But female journalists continue to strive tirelessly to make my snark look like a Law of Nature. For example, here’s a colossal new article in the New York Times by a white-looking part-Asian fashion editor:

Why Do Asian-Americans Remain Largely Unseen in Film and Television?

By Thessaly La Force
Nov. 6, 2018

Her giant essay, like so many other lady journalists’ in recent years, is about how devastating it is for an Asian woman like her to look in the mirror in this racist society due to all the White Privilege you white people have. Yet, in her case, she is 6 feet tall and looks like a Bosnian lady volleyball player. She’s less East Asian-looking than Melania Trump. She recently married a guy who looks like Ryan Gosling’s brother.

THEIR FACES ARE familiar for the feelings of horror and shame they produce in me. Mickey Rooney as Mr. Yunioshi in 1961’s “Breakfast at Tiffany’s,” stumbling around his Manhattan apartment in a blue bathrobe, his face contorted — lips barely closing over grotesquely pronounced buckteeth, slicked-back hair dyed jet black. …

Etcetera Etcetera …

It is only when we are hidden that we are allowed to succeed. Which leads to a more troubling but inevitable conclusion: that there is something about the very physiognomy of the Asian face that American audiences still cannot or will not accept. …

The bamboo ceiling.

And so it all comes back to how we are allowed to see ourselves on the screen: worker bees but not the inventor. …

After the release this past summer of “Crazy Rich Asians,” a romantic comedy about a young woman who discovers her boyfriend’s enormous wealth (and one of only three major Hollywood films ever to have a majority Asian cast), I’ve fantasized about recasting various classic American films with faces that look like mine. What if “Ferris Bueller” took place in Pasadena and not Chicago, if its projection of youthful freedom and dilettantish attention span — youth is now, and now is free — were something you could see played out among a well-to-do Chinese family? …

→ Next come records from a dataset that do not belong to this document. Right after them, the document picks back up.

DFT results

| compound | symmetry | system | functional | remark | result | experiment |
|---|---|---|---|---|---|---|
| Ba2LaRuO6 (barium lanthanum ruthenium oxide) | R-3, #148 | - | HISS | not the ground state | computed max. energy gap near E_F 3.271 eV; computed E_LUMO − E_HOMO 3.271 eV; largest atomic spin magnetic moment 2.017 Bohr magnetons | Ba2LaRuO6 (P-1): ordered moment = 1.96 μB (powder, for Ru, neutron diffraction) |
| baddeleyite (ZrO2) | - | In_Zr center, substituted fraction x = 1/16 | r2SCAN+D3(BJ)-ATM | - | computed max. energy gap near E_F 4.027 eV; computed E_LUMO − E_HOMO 0.000 eV | undoped ZrO2 (P21/c): band gap = 5.5 eV |
| intermetallic Ag2CuAl2 | Imm2, #44 | Ag_Al^{×} center (next to 2 Ag, 6 Al and 4 Cu), 35-atom supercell | r²SCAN | - | near-Fermi-level density of states (DOS, window half-width ≈ 0.4 eV) 0.277 states/eV per atom | - |
| Sr4In8O15N | Pm | - | GGA-PBEsol | - | largest atomic spin magnetic moment 0.668 Bohr magnetons | - |
| ordered BiSbS1.5Te1.5 | P2/m, #10 | - | rVV10 | - | volume 30.9 Å3/atom | - |
| ordered GaAs0.6Sb0.4 | I-4m2, #119 | Ga_As^{×} center (site 1 of 2), 30-atom supercell | HSE | - | computed max. energy gap near E_F 0.550 eV; computed E_LUMO − E_HOMO 0.000 eV | GaAs0.6Sb0.4 (alloy, F-43m): band gap = 0.95 eV (298 K, E0 transition; flash-evaporated films and bulk samples, optical measurement) |
| C1 Hf5 N4 | I4/mmm, #139 | (001) face, t_film = 11.3 Å | r²SCAN | - | mean nearest-neighbor separation 2.214 Å; vertical distance between the film's topmost and bottommost nuclei 9.208 Å; shortest interatomic distance 2.136 Å | - |
| Co2Ni2GeSi3 | Pm | neutral Si vacancy (next to 4 Co, 2 Ni and 2 Si), 32-atom cell | r²SCAN | - | average outward relaxation of the first-neighbor shell around the defect 0.044 Å; largest displacement magnitude among host-lattice atoms 0.176 Å | - |
| RuAsP | P2/m | Sn substituting for As, 1 in 8 | PET-OMat-S (machine-learned potential) | - | ΔE_sub 1.32 eV | - |
| zinc-blende GaP | F-43m | Se substituting for Ga, 6.25% Se | r²SCAN | - | net spin magnetic moment per cell 1 Bohr magnetons; largest atomic spin magnetic moment 0.311 Bohr magnetons | - |
| ScMoO2 (scandium molybdenum oxide) | R-3m, #166 | (10-10) face, t_film = 3.5 Å | GGA-PBEsol | - | mean nearest-neighbor separation 1.926 Å; vertical distance between the film's topmost and bottommost nuclei 2.933 Å; shortest interatomic distance 1.822 Å | - |
| BaCuCrTe3 (barium copper chromium telluride) | P21/m, #11 | (010) face, t_film = 8.4 Å | r²SCAN | - | largest atomic spin magnetic moment 3.441 Bohr magnetons | - |
| InAlTe3 | Cc | (010) surface, 19.3 Å film | GGA-PBEsol | - | surface energy σ 0.36 J m⁻² | - |
| intermetallic Nb2Ta3Al | R-3m, #166 | - | PET-MAD-S 1.6 (machine-learned potential) | - | elastic stiffness constant C44 74.15 GPa; ω_max(Γ) of the simulation cell 455.9 cm^-1; Poisson's ratio (Voigt–Reuss–Hill average) 0.305; polycrystalline longitudinal sound velocity 4.734 km s⁻¹; aggregate shear-wave velocity V_S 2.507 km s⁻¹; Θ_D (elastic) 317.0 K | - |
| Hf2Ti5N7 | R-3m | Pb substituting for Ti (site 3 of 3), 20% Pb | HSE | - | near-Fermi-level density of states (DOS, window half-width ≈ 0.4 eV) 0.199 states/eV per atom | - |
| intermetallic Pd3In | Pm-3m, #221 | Ge_In center, substituted fraction x = 1/8 | r²SCAN | - | a-axis lattice constant 3.987 Å; ⟨d_NN⟩ (dopant site, 12-fold coordination) 2.776 Å; relative change in volume per atom -0.928 % | - |
| ordered In0.2Al0.8N | I-4, #82 | - | r2SCAN+SOC | - | conduction-band effective mass 0.28 mₑ | - |
| Nb12Ga6BC5 | P-31m | - | BEEF-vdW | - | near-Fermi-level density of states (DOS, window half-width ≈ 0.4 eV) 0.412 states/eV per atom | - |
| InB2P2As | P3m1 | (11-20) surface, 3.5 Å film | r2SCAN+SOC | doubtful: it includes the strain energy of another functional's geometry | surface energy σ 0.37 J m⁻² | - |
| intermetallic HfPtAl | P-62c, #190 | Zr_Hf center, substituted fraction x = 1/12 | r²SCAN | - | near-Fermi-level density of states (DOS, window half-width ≈ 0.4 eV) 0.367 states/eV per atom | - |
| Pt8Ag | P-31m | (0001) surface, 13.6 Å film | HSE | doubtful: it includes the strain energy of another functional's geometry | surface energy σ 1.54 J m⁻² | - |
| intermetallic LaGaAl3 | I4mm, #107 | (100) face, t_film = 4.3 Å | BEEF-vdW | - | electron work function 4.25 eV | - |
| BaHf4S8 (barium hafnium sulfide) | R-3m, #166 | V_S^{×} center (site 2 of 2), 26-atom supercell | r2SCAN+SOC | - | near-Fermi-level density of states (DOS, window half-width ≈ 0.4 eV) 0.372 states/eV per atom | - |
| SrAuP | P-6m2 | Ag substituting for Au, 25% Ag | r²SCAN | - | near-Fermi-level density of states (DOS, window half-width ≈ 0.4 eV) 0.203 states/eV per atom | - |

This is the second NYT article this week celebrating an extremely lame trend to take nostalgic old movies or Norman Rockwell pictures and “re-imagine them” with Diversity. For example, this is apparently a Diverified scene from Ferris Bueller.

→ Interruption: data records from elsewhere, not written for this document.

Computed values

Calculations on YAsTe (P4/nmm) (at 3 GPa) with rev-vdW-DF2 yield an electronic density of states near the Fermi level (within about 0.2 eV) of 0.345 states/eV per atom.
Calculations on YMn₂Ga₂ (I4/mmm) with HSE06 (remark: not the ground state; without LO-TO splitting) yield a maximum zone-center phonon frequency (no LO-TO splitting) of 217 1/cm.
Calculations on Au₅In (P4/mmm) with PBEsol yield a V/N of 17.9 Å³/atom.
Calculations on ordered CdNSe₀.₅S₂.₅ (P1) with vdW-DF-cx (remark: doubtful: it includes the strain energy of another functional's geometry) yield an alloy formation enthalpy from the R-3 parent compounds CdNSe₃ and CdNS₃ of -1.197 meV atom⁻¹.
With PET-OMat-S (machine-learned potential), we obtain for Pb₃CdSnS₅ (R3m) (+0.5% uniaxial strain along [0001]) a minimum optical phonon frequency ω_min at the Γ point (imaginary modes negative) of 30.88 1/cm.
With LDA, we obtain for PtCd₃ (Pmmm) a V/N of 17.5 Å³/atom.
Calculations on RbGeP (R3m) with r²SCAN yield an electron effective mass of 0.35 m0.
With r²SCAN, we obtain for SrNi2Si (Pmmn) a minimum optical phonon frequency ω_min at the Γ point (imaginary modes negative) of 68.87 1/cm.
Calculations on Mg₃Hf₂ (R-3m) with r²SCAN yield a lattice constant a of 3.195 Å, a cell length c of 38.48 Å, a ρ of 6.297 g/cm^3 and an average nearest-neighbor distance ⟨dNN⟩ of 3.113 Å.
With r²SCAN, we obtain for TiGeO₄ (I-4m2) (-1% biaxial strain in the (001) plane) a V/N of 10.9 Å³/atom.
Calculations on ordered Mg₀.₂Cd₀.₄Hg₀.₄Se (I-4m2) (-3.6% uniaxial strain along [110]) with HSE06 (remark: without LO-TO splitting) yield a maximum zone-center phonon frequency (no LO-TO splitting) of 301 1/cm.
Calculations on MgAlAsO (Pca21) with r²SCAN yield a V/N of 16.6 Å³/atom.
Calculations on ScZn₂SbSO₅ (P1) with PBEsol yield an electron effective mass of 0.29 m0.
Calculations on MnNi₇ (Fm-3m) with WC yield a calculated electronic band gap of 0.00 eV.
Calculations on TiAuSi2 (P4/mmm) (on the lattice of TiAuAl2) with HSE06 yield a calculated electronic band gap of 0.00 eV.
With r²SCAN, we obtain for Cd₃Mg₃S₂Se₄ (P3m1) (remark: without LO-TO splitting) a maximum zone-center phonon frequency (no LO-TO splitting) of 334 1/cm.
With AK13, we obtain for KLi₂Sb (Fm-3m) a hole effective mass (harmonic mean over directions) of 0.412 m0.
With r²SCAN, we obtain for ordered Ba₂.₅Ca₁.₅Cd (P1) an electronic density of states near the Fermi level (within about 0.4 eV) of 1.150 states/eV per atom, a largest normal-mode wavenumber at the simulation cell's Brillouin-zone center of 124.9 1/cm and an alloy formation enthalpy from the I4/m parent compounds Ca₄Cd and Ba₄Cd of 30.26 meV atom⁻¹.
Calculations on HfTaNbC₃ (I4mm) with r²SCAN yield a lattice constant a of 3.200 Å, a cell length c of 13.55 Å, a ρ of 11.69 g/cm^3 and an average nearest-neighbor distance ⟨dNN⟩ of 2.236 Å.
Calculations on Ti2C (P-3m1) with r²SCAN-L (remark: doubtful) yield an average Fermi velocity of 2.475 10⁵ m/s.
With r²SCAN+SOC, we obtain for InSiTe3 (C2/m) a hole effective mass (harmonic mean over directions) of 0.312 m0.
Calculations on ordered CuIn₀.₅Ga₀.₅Se₁.₅S₀.₅ (P1) with HISS yield a calculated electronic band gap of 1.84 eV.
Calculations on BeMg₂ZnSeTe₃ (Amm2) with vdW-DF3-opt1 yield a hole effective mass (harmonic mean over directions) of 0.338 m0.
With PBEsol, we obtain for Ba₂SrNSb (P4/mmm) (remark: without LO-TO splitting) a maximum zone-center phonon frequency (no LO-TO splitting) of 139 1/cm.
Calculations on Mg2C (Fm-3m) (+0.75% biaxial strain in the (110) plane) with r²SCAN yield a V/N of 13.4 Å³/atom.
Calculations on Ga₃AlB₃N₇ (R3m) with PET-OMAD-S (machine-learned potential) yield a heat of formation of -0.69 eV atom⁻¹.
Calculations on anti-Ruddlesden-Popper Na₄OI₂ with PBEsol yield a heat of formation of -1.37 eV atom⁻¹.
With PET-OMAD-S (machine-learned potential), we obtain for BaCdCuAs₂ (I-4m2) a G_Hill of 23.11 GPa, a Young's modulus (Voigt–Reuss–Hill average) of 60.98 GPa, an elastic constant C11 of 97.77 GPa, an elastic constant C12 of 32.58 GPa, an elastic constant C13 of 43.45 GPa and an elastic constant C33 of 72.92 GPa.
With r²SCAN+D3(BJ), we obtain for ordered Hg₀.₂₅Zn₀.₇₅Te₀.₂₅S₀.₇₅ (Cm) a V/N of 22.8 Å³/atom.
With r²SCAN, we obtain for ordered SrI₀.₅Br₁.₅ (P-4m2) a calculated min. direct gap of 4.317 eV.
Calculations on Ga₂Al (P4/mmm) with AM05 yield an average Fermi velocity of 10.72 10⁵ m/s.
With HSE06, we obtain for Sn2WMoSe8 (P3m1) (on the lattice of Sn2WMoS8) a calculated electronic band gap of 0.00 eV.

DFT results

F-43m GaAs(110) on F-43m SiGe(110) was studied in r2SCAN+rVV10, where its work of interfacial separation equals 2.37 J m⁻², its minimum distance across the interface d_min equals 2.38 Å and its interface dipole potential step ΔV equals -0.253 eV. an AlGaAs2(100) [zincblende (110)]/Si(100) stack was studied in r2SCAN+rVV10, where its minimum distance across the interface d_min equals 2.31 Å. SrMg2As2(0001) with a RuAl(110) overlayer, coincidence cell 3 was studied in r2SCAN+rVV10 with HSE06 band edges (remark: this method failed a lab check: a barrier's change between two metals on one substrate), where its electron Schottky barrier equals 0.632 eV and its hole Schottky barrier equals 1.23 eV. Within r2SCAN meta-GGA, Cd2Sn2As3N (C2) is found to have a compression modulus of 66 GPa. Within r2SCAN+rVV10, an Al(111)/RbDyO2(10-14) stack, coincidence cell 3 (remark: this method failed a lab check: work of separation) is found to have a work of interfacial separation of 0.934 J m⁻². Within r2SCAN+rVV10 with HSE06 band edges, BiClTe on MoS2 is found to have a conduction band discontinuity ΔEc (positive if higher in the top layer) of -0.293 eV. Ru(0001) on VN(001) (rock salt structure) was studied in r2SCAN+rVV10, where its work of separation (WoS) equals 2.65 J m⁻², its work of adhesion (capped at twice the metal surface energy) equals 2.65 J m⁻², its Young's contact angle equals 100 ° and its interfacial separation equals 2.04 Å. Within r2SCAN+rVV10 with HSE06 band edges, a film of Ge2As2Te5(0001) on SrO(100) is found to have a valence band discontinuity ΔEv (positive if higher in the film) of 0.714 eV and a conduction band discontinuity ΔEc (positive if higher in the film) of -3.61 eV. Cmcm YSi(010) on Cmc21 Sr2Nb2O7(010) was studied in r2SCAN+rVV10 (remark: this method failed a lab check: work of separation), where its work of interfacial separation equals 1.76 J m⁻². Within r2SCAN+rVV10, an YAg(111)/Bi2GeTe4(0001) stack is found to have a minimum distance across the interface d_min of 2.98 Å and an interface dipole potential step ΔV of -2.12 eV. Within HSE06 with spin–orbit coupling, AlAs/Cd0.3125Zn0.6875S on GaAs(110) (remark: this method failed a lab check: barrier for electrons) is found to have a conduction band discontinuity ΔEc (positive if higher in the second layer) of -0.475 eV. Within r2SCAN+rVV10 with HSE06 band edges, Fm-3m MgO(100) on P42/mnm SnO2(110) is found to have a valence band discontinuity ΔEv (positive if higher in the film) of 0.921 eV and a conduction band discontinuity ΔEc (positive if higher in the film) of 4.76 eV. Within r2SCAN+rVV10, a MgTiO3(01-12)/OsAs2(010) stack is found to have a work of interfacial separation of 0.468 J m⁻², a minimum distance across the interface d_min of 1.86 Å and an interface dipole potential step ΔV of -0.965 eV. melilite-type Ba2MgGe2O7 was studied in r2SCAN meta-GGA, where its theoretical density equals 4.72 g/cm3, its energy relative to the most stable decomposition products equals -17 meV atom⁻¹ and its crystal binding energy relative to isolated atoms equals 5.39 eV per atom. a PtIn2(111)/InSe(0001) [P6_3/mmc] stack was studied in r2SCAN+rVV10, where its minimum distance across the interface d_min equals 3.01 Å and its interface dipole potential step ΔV equals -0.145 eV. β-Ga2O3/β-Al0.75In0.5Ga0.75O3 on β-In0.25Ga1.75O3(010) was studied in a dielectric-dependent hybrid with spin–orbit coupling (remark: this method failed a lab check: barrier for holes), where its valence band discontinuity ΔEv (positive if higher in the first layer) equals 0.0178 eV. a bilayer with PtSe2 on top of PtS2 was studied in r2SCAN+rVV10, where its Eb equals 14.8 meV/Å^2, its interlayer spacing equals 3.37 Å and its potential step due to the interface dipole equals -0.0583 eV. Within r2SCAN+rVV10 with HSE06 band edges, SiS2(100) with a Mo2GaC(0001) overlayer (remark: this method failed a lab check: a barrier's change between two metals on one substrate) is found to have an electron Schottky barrier of 2.29 eV and a hole Schottky barrier of 1.59 eV. Within r2SCAN meta-GGA, Ni3FeSe4 (P-43m) is found to have a largest atomic magnetic moment of 2.70 μB, a saturation magnetic polarisation Js of 0.008 T, an abs(P(EF)) of 75 % and an E(lowest non-FM order) − E(FM) of 10 meV per magnetic atom. Within r2SCAN+rVV10, an YNi2(110)/CaCl2(110) stack is found to have a minimum distance across the interface d_min of 2.69 Å and an interface dipole potential step ΔV of -0.249 eV. Within HSE06 with spin–orbit coupling, Ga0.1875Al0.8125As/Ga0.4375In0.5625P on GaAs(001) is found to have a conduction band discontinuity ΔEc (positive if higher in the second layer) of -0.117 eV, a valence band discontinuity ΔEv (positive if higher in the first layer) of -0.0155 eV, a calculated Eg(first layer) of 1.97 eV and a calculated Eg(second layer) of 1.84 eV. an AlN(11-20)/MgGeN2(010) stack was studied in r2SCAN+rVV10, where its work of interfacial separation equals 4.42 J m⁻², its minimum distance across the interface d_min equals 1.86 Å and its interface dipole potential step ΔV equals 0.322 eV. Al0.125Ga0.875N/Al0.6875Ga0.3125N on GaN(0001) was studied in HSE06 with spin–orbit coupling, where its conduction band discontinuity ΔEc (positive if higher in the second layer) equals 0.683 eV, its calculated Eg(first layer) equals 3.47 eV and its calculated Eg(second layer) equals 4.45 eV. Within r2SCAN+rVV10, an AuSn4(110)/Zr3GeO8(101) stack (remark: this method failed a lab check: work of separation) is found to have a work of interfacial separation of 0.824 J m⁻². a La2O2Se(01-11)/Sr2TiO4(001) stack was studied in r2SCAN+rVV10, where its work of interfacial separation equals 0.975 J m⁻², its minimum distance across the interface d_min equals 2.44 Å and its interface dipole potential step ΔV equals 1.43 eV. P-6m2 GaSe(0001) on P63/mmc MoSe2(0001) was studied in r2SCAN+rVV10, where its work of interfacial separation equals 0.255 J m⁻², its minimum distance across the interface d_min equals 3.66 Å and its interface dipole potential step ΔV equals -0.0339 eV. a NiSi2(111)/Er2O2Se(0001) stack, coincidence cell 2 was studied in r2SCAN+rVV10 (remark: this method failed a lab check: work of separation), where its work of interfacial separation equals 1.01 J m⁻². Within r2SCAN+rVV10, a TaS2(0001)/BaSnO3(100) stack (remark: this method failed a lab check: work of separation) is found to have a work of interfacial separation of 0.570 J m⁻². Within r2SCAN+rVV10 with HSE06 band edges, GaPO4(0001) with a NdHg(111) overlayer (remark: this method failed a lab check: a barrier's change between two metals on one substrate; 4f levels left out) is found to have an electron Schottky barrier of 1.61 eV and a hole Schottky barrier of 5.10 eV. Within r2SCAN meta-GGA, tetragonal MoGe2 is found to have a shear modulus μ of 151 GPa and a Young's modulus E of 353 GPa. Within HSE06 with spin–orbit coupling, Ge/Hg0.125Zn0.875S0.3125Se0.6875 on GaAs(110) is found to have a valence band discontinuity ΔEv (positive if higher in the first layer) of 1.49 eV, a calculated Eg(first layer) of 0.711 eV and a calculated Eg(second layer) of 2.02 eV. Within r2SCAN+rVV10, SrAl2O4 (P21) is found to have a shear modulus μ of 49 GPa and a Young's modulus E of 124 GPa.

Perhaps, other Asian-Americans have argued, we aren’t vocal enough. We don’t get worked up, we don’t cause a fuss. Our parents don’t encourage us to take risks, to rebel. We are too polite, too cautious.

But I don’t buy it. I think that you refuse to see us. To look at us for who we are. …

When I was 10 years old, I stole a blond wig from the theater camp I attended that summer. I wore it alone in my room. I paraded in front of my mirror with it perched on my head like the feathers of a cockatoo. When it was on, I let myself fantasize about being a white girl. It was then that the more Chinese side of me became visible. The beige and yellow undertones of my skin clashed with the golden yellow of the wig. The almond shape of my brown eyes didn’t sit as well as the pretty blue eyes I imagined having beneath the flaxen bangs. I was trying to erase a side of myself. But in doing so, I only saw myself more clearly.